The pursuit of radical energy and environment policies is a major interest of Stefan Behnisch, and perhaps the most obvious development he has brought to the firm's work. Surprisingly for such a large building, air conditioning is only used for underground rooms and service areas such as kitchens. Elsewhere are opening windows, and a system of largely passive ducts or 'air chimneys' to induce convection. On the outside faces is a typically Behnisch layered facade, with extra glass panels for acoustic isolation to the north, thermal glazing and external solar blinds on the other sides. Deployed blinds are specially designed to reflect a controlled amount of light inward to avoid leaving the room too dark Heating and cooling of offices is achieved by heat exchange through water pipes in the concrete floor slabs, whose mass provides thermal storage, and overall energy demand is reduced by heat exchange with deeply sunk ground pipes.

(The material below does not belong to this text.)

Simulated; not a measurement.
{"reaction": "[Cu(C₄H₄NO₂)(H₂O)₄]⁺ + e⁻ ⇌ [Cu(C₄H₄NO₂)(H₂O)] + 3 H₂O", "what": "Reduction of Cu(II) with 1 × succinimidate, at a net charge of +1, to Cu(I), with no proton", "ligand": {"name": "succinimidate", "as_a_neutral_molecule": "C₄H₅NO₂", "SMILES_without_its_movable_protons,_and_with_its_donors_numbered": "[O:2]=C1CCC(=[O:3])[N-:1]1"}, "about": "An equilibrium in water at 25 °C and infinite dilution, of the sort that decides what wet etches, cleans and polishes dissolve and keep in solution. A complex here has one central atom, and is given in its lowest form found, with whatever number of bound waters that has. Ions and ligands are crossed to fill series, so many of these species would really precipitate, polymerise or react further, or form too slowly to be seen, and none of that is considered.", "series": ["Reduction of M(II) with 1 × succinimidate, at a net charge of +1, to M(I), with no proton", "Reduction of Cu(II) with 1 × L, at a net charge of +1, to Cu(I), with no proton", "Reduction of Cu(II) with n × succinimidate, at a net charge of +2 − n, to Cu(I), with no proton", "Reduction of Cu(II) with 1 × succinimidate, at a net charge of q, to Cu(I), with no proton"], "method": {"solvent": "There are two models of the water, both inside a continuum. The fuller one gives each solute 12 explicit outer waters, beyond any that are bound to its centre. The other has no outer waters. The continuum has no hydrogen bonds, and hydrates small or highly charged ions too weakly, so without outer waters a reaction that neutralises charge is often too favourable by many powers of ten.", "structures": "The learned potential OrbMol-v2, with a cheap continuum and corrections from DFT, searched the number of bound waters, the donors, the protons' places, the shape and the conformation. The lowest forms were then relaxed in B3LYP-D4 by PySCF, in C-PCM water with SMD's radii, with def2-SVP on H to F, def2-TZVP on heavier atoms (less the main groups' f functions), and diffuse functions on N, chalcogens and halogens. They were ranked by their free energy in ωB97M-V, the main method, less 8 kJ/mol for each bound water, which is our estimate of its gain from outer waters. The lowest was given outer waters, as were any close second and any likely form with one or two more bound waters, which may last only among outer ones. The lowest of those was then taken, by that method and the potential's vibrations. It's used in every method. The model with no outer waters uses the form from which that cluster was begun, which needn't be its own lowest. Except under its clusters, a species is described below as it is with no outer waters.", "outer_waters": "The learned potential searched about 250 arrangements of the outer waters on that form, and B3LYP-D4 relaxed the whole of the likeliest cluster in which the solute keeps its protons and ligands. Its vibrations are from one-sided differences of DFT's forces, less the potential's estimate of their anharmonic error. A solute X has the chemical potential of X(H₂O)₁₂, less that of (H₂O)₁₂ at a twelfth of the liquid's concentration. One minimum so stands for the liquid's many arrangements. The solute's conformation isn't searched again among the waters, so it may keep an inner hydrogen bond that they would really open. A free ligand, or an ion with only water's ligands, has the mean of up to three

These absorb heat in summer and provide it, stepped up from six degrees by heat pumps, in winter. Exchange with a district heating system is also involved, while solar water heating, photovoltaics and fuel-cells play minor and sometimes experimental roles. With all these measures, consultants Transsolar claim to have saved 1920 tons of carbon dioxide emission per year.
A state of flux
Some critics find the work of the Behnisch office too chaotic and imperfect, too unmonumental. Yet the advantage of their responsive approach most visible here is that a big building can be treated like lots of small ones, almost like a mini-city. This holds the scale down and allows flexibility, for without a great preconceived plan, there is room to incorporate site influences, existing buildings-Siemens House quietly absorbed-and to allow for growth and change. Most important of all, human scale is retained throughout and numbing repetition avoided. Every floor gains a different character: in the tower the lobby changes shape or an office wing cantilevers further. There are frequent views out for orientation. It was wise to give the ground floor back to the city with shops and cafes to animate the public realm, while the protected water court marks the beginning of the larger institution as well as helping the environmental strategy. Lively and memorable, the tower as landmark is different from each side. Its appearance is enhanced by areas of special colour-coated glass added for their reflective effect, part of a colour design policy which is another late Behnisch trademark. The high-tech brigade may fume about the catholic variety of details in this architecture, but professionalism does not necessarily entail the perfection of the machine. The issue is more profound: Mies's 'God is in the details' reflects a monumental architecture striving for the eternal in its perfection, and flexible only through its sheer indifference to change. Behnisch's situational architecture accepts a state of flux, always open and always developing, allowing for growth, interacting with life.